# [TASK INSTRUCTIONS]
The word to find is "slab". Copy each line of the material that contains it.

# [RAW DATA]
C14H19NO4 (P21, monoclinic) was studied in r2SCAN+rVV10, where its atomic volume equals 9 Å^3/atom. AlNb2B6 (P6/mmm, hexagonal) was studied in DFT-r2SCAN, where its mean Nb Bader volume equals 11.5 Å3, its mean Al Bader volume equals 4.0 Å3 and its mean B Bader volume equals 8.9 Å3. Al2WV5 (Pbam, orthorhombic) was studied in DFT-r2SCAN, where its principal component of the electric field gradient at the tungsten site equals 11.5 ×10²¹ V/m², its asymmetry parameter η of the W EFG tensor equals 0.40, its principal component of the electric field gradient at the aluminum site equals 0.44 ×10²¹ V/m², its asymmetry parameter η of the Al EFG tensor equals 0.74, its absolute value of eQV_zz/h at the aluminum nucleus equals 1.58 MHz and its highest-frequency Al NQR line equals 0.436 MHz. Within r2SCAN+U, V5Pr4Si4O22 (P-1, triclinic) is found to have a dNN(Si–O) of 1.59 Å, a dNN(V–O) of 1.95 Å and a dNN(Pr–O) of 2.42 Å. SrPtGe2 (R-3m) was studied in DFT-r2SCAN, where its colour parameter L* equals 71, its CIE a* equals 3, its b* (CIELAB color) equals 7 and its CIELAB chroma equals 8. HfMgBi2O6 (P21/c, monoclinic) was studied in DFT-r2SCAN, where its absolute value of eQV_zz/h at the magnesium nucleus equals 1.65 MHz, its highest-frequency Mg NQR line equals 0.441 MHz, its principal component of the electric field gradient at the hafnium site equals 2.76 ×10²¹ V/m², its asymmetry parameter η of the Hf EFG tensor equals 0.76, its absolute value of eQV_zz/h at the hafnium nucleus equals 225 MHz and its highest-frequency Hf NQR line equals 45.2 MHz. Within r2SCAN+rVV10, AmLi3Br6 (C2, monoclinic) is found to have an electron mass 9° off the [101] direction of 5.8 m_0 and an electron effective mass along b of 16 m_0. Pt2Cu3Ga (Pmm2) was studied in DFT-r2SCAN, where its nearest-neighbour spacing d(Cu–Cu) equals 2.34 Å, its dNN(Cu–Ga) equals 2.40 Å, its dNN(Pt–Cu) equals 2.70 Å and its dNN(Pt–Ga) equals 2.70 Å.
Computed values

At the EV93 level, the (110) surface plane of tetragonal Cu$_4$MnSc$_5$ (#123) (9.0 Å thick layer) shows a net magnetization of 0.22 μ_B/atom.
At the MACE-MPA-0 (machine-learned potential) level, O substituting for N (site 1 of 3) in YSc4N5 (R-3m) (1 in 15) shows an energy of substitution of -3.50 eV.
According to HSE06, a (100) surface slab of NiYb$_2$BaO$_5$ (t ≈ 7 Å, outermost Ni atoms replaced with Pt) (remark: 4f moments left out) has a max. atomic spin moment m$_s$ of 1.612 μ_B.
At the PBEsol level, tetragonal ordered AlP$_{0.4}$Sb$_{0.6}$ (#119) shows a calculated smallest direct gap of 0.618 eV.
At the HSE06 level, the (100) surface plane of tetragonal ordered Mg$_{0.4}$Cd$_{0.6}$S (#119) (4.1 Å thick layer) shows an E$_{vac}$ − E$_{CBM}$ of 3.28 eV.
According to r2SCAN, neutral Se on the P site (site 1 of 2) in monoclinic La$_4$SbP$_2$Se (#10) (32-atom supercell) has a mean outward displacement of first-shell atoms from the defect site of 0.085 angstrom and a max. displacement of host atoms of 0.089 angstrom.
At the r2SCAN level, the (110) surface plane of cubic Al$_2$RhRu (#225) (6.3 Å thick layer) shows a γ$_{surf}$ of 2.44 J/m².
According to HSE06+D3, monoclinic ZrTeSe$_4$ (#10) has a calculated E$_g$ of 1.19 eV.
Computed values

The (11-20) facet of rhombohedral LaSSeY (space group R3m) (slab thickness = 8.0 Å) was studied in HSE06, where its workfunction equals 2.43 eV.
Calculated properties

compound, symmetry, case, theory, remark, result, experiment
monoclinic Zr2TiGeO8, Cm, under an applied pressure of 20 GPa, r2SCAN meta-GGA, doubtful, hole eff. mass (directional harmonic avg.) 3.926 mₑ, -
TiMn2 Laves phase, -, -, DFT (PBEsol), -, lattice parameter along the a axis 4.674 Å; lattice constant c 7.715 Å; ρ_calc 7.177 g/cm³; average nearest-neighbor distance 2.441 Å; shortest Ti–neighbor distance in the first coordination shell 2.742 Å; longest center-to-vertex distance in the Ti coordination polyhedron 2.889 Å, "a = 4.826, c = 7.924 Å (MgZn2 type (C14))"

double perovskite Ba2ScTaO6 (Fm-3m) (ion: Cu, by: interstitial, directions: 1) was studied in r2SCAN (on a learned potential's structures, which DFT didn't relax again where its forces were small, with any size correction from that potential's own relaxations), where its diffusion barrier for interstitial Cu equals 0.90 eV. Within r2SCAN+rVV10, CrTiO<sub>5</sub> (chromium titanium oxide) (Cc, monoclinic) is found to have a volume of 13 Å^3/atom. Within r²SCAN, KLiCdO<sub>2</sub> (potassium lithium cadmium oxide) (C2/m, monoclinic) is found to have a net magnetic moment μ of 0.0 μ_B/atom. MgWO<sub>4</sub>·H<sub>2</sub>O (C2/c, monoclinic) was studied in r²SCAN, where its net magnetic moment μ equals 0.0 μ_B/atom. Within r2SCAN+rVV10, LaNi<sub>2</sub>Si<sub>2</sub> (lanthanum nickel silicide) (I4/mmm, tetragonal) is found to have a ΔH<sub>f</sub> of -0.7 eV per atom. FeCoP (iron cobalt phosphide) (Pnma, orthorhombic) was studied in r²SCAN, where its volume equals 11 Å^3/atom. Within r²SCAN, KMnO4 (potassium permanganate) (I-42m) is found to have a net magnetic moment μ of 0.0 μ_B/atom. YOAt (R-3m, rhombohedral) was studied in HSE06+D3, where its ΔH<sub>f</sub> equals -2.8 eV per atom. Within optB86b-vdW, delafossite AgInO2 (R-3m) is found to have a theoretical density of 7.09 g/cm^3 and a ΔE vs. competing phases of -24 meV atom⁻¹. Co<sub>4</sub>Zn<sub>5</sub>Ge<sub>3</sub> (cobalt zinc germanide) (P4mm, tetragonal) was studied in r²SCAN (remark: the magnetic order is undecided), where its net magnetic moment μ equals 0.0 μ_B/atom. Within r²SCAN, As2O5 (P212121) is found to have a net magnetic moment μ of 0.0 μ_B/atom. Within r2SCAN+rVV10, the (0 0 1) surface plane of K-Lu-Au compound KLu<sub>4</sub>Au<sub>5</sub> (P4/mmm, tetragonal) is found to have a WF of 1.9 eV. Within r²SCAN, Th<sub>2</sub>As<sub>3</sub>Se (P4/nmm, tetragonal) is found to have a ΔH<sub>f</sub> of -1.4 eV per atom. Within r2SCAN+rVV10, Ta<sub>5</sub>Si<sub>3</sub>As (P-1, triclinic) is found to have a net magnetic moment μ of 0.0 μ_B/atom. Within r2SCAN+U, K<sub>2</sub>CoO<sub>2</sub> (potassium cobalt oxide) (Ibam, orthorhombic) is found to have a ΔH<sub>f</sub> of -1.3 eV per atom. As measured, Mg2Si (cubic, Fm-3m) has a formation enthalpy of -63.59 kJ/mol. Within r²SCAN, anticotunnite Mg<sub>2</sub>Si is found to have a ΔH<sub>f</sub> of -0.1 eV per atom. Within r²SCAN, Pt3TlPb2 (P6/mmm) is found to have a volume of 23 Å^3/atom. InAs with 47% GaAs, doped with 10^18.45 cm⁻³ Cd, grown at 500 °C with anion share 0.2 and 10^−1 bar of hydrogen, annealed at 400 °C was studied in VASP (PBEsol), where its log₁₀ of the valence-band hole concentration in cm⁻³ equals 18.53, its acceptor level above the valence band maximum equals 0.0203 eV and its supersaturation Δμ equals -0.0740 eV. Ni9Si4B2 (I-42m) was studied in r²SCAN, where its ΔH<sub>f</sub> equals -0.5 eV per atom. GeRuSe (Pbca) was studied in r2SCAN+rVV10, where its ΔH<sub>f</sub> equals -0.2 eV per atom. The (011) surface of ThMgAg2Pb2 (Pmn21) was studied in r²SCAN, where its r2SCAN molecular adsorption energy of CH<sub>4</sub> equals -0.23 eV. Within HSE06, BaSnF4 (barium tetrafluorostannate) (P4/nmm) is found to have a calculated energy band gap of 4.4 eV. The (0001) surface plane of Y-Sn compound Y<sub>5</sub>Sn<sub>3</sub> (P6<sub>3</sub>/mcm, hexagonal) (differently terminated) was studied in r²SCAN, where its surface energy equals 1.1 J/m². Measurements on Li3N (P6/mmm) find a volume of 11.36 Å³/atom (diffraction). beta-Li3N (P63/mmc) was studied in r²SCAN, where its volume equals 8 Å^3/atom.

# [TASK OUTPUT]
According to HSE06, a (100) surface slab of NiYb$_2$BaO$_5$ (t ≈ 7 Å, outermost Ni atoms replaced with Pt) (remark: 4f moments left out) has a max. atomic spin moment m$_s$ of 1.612 μ_B.
The (11-20) facet of rhombohedral LaSSeY (space group R3m) (slab thickness = 8.0 Å) was studied in HSE06, where its workfunction equals 2.43 eV.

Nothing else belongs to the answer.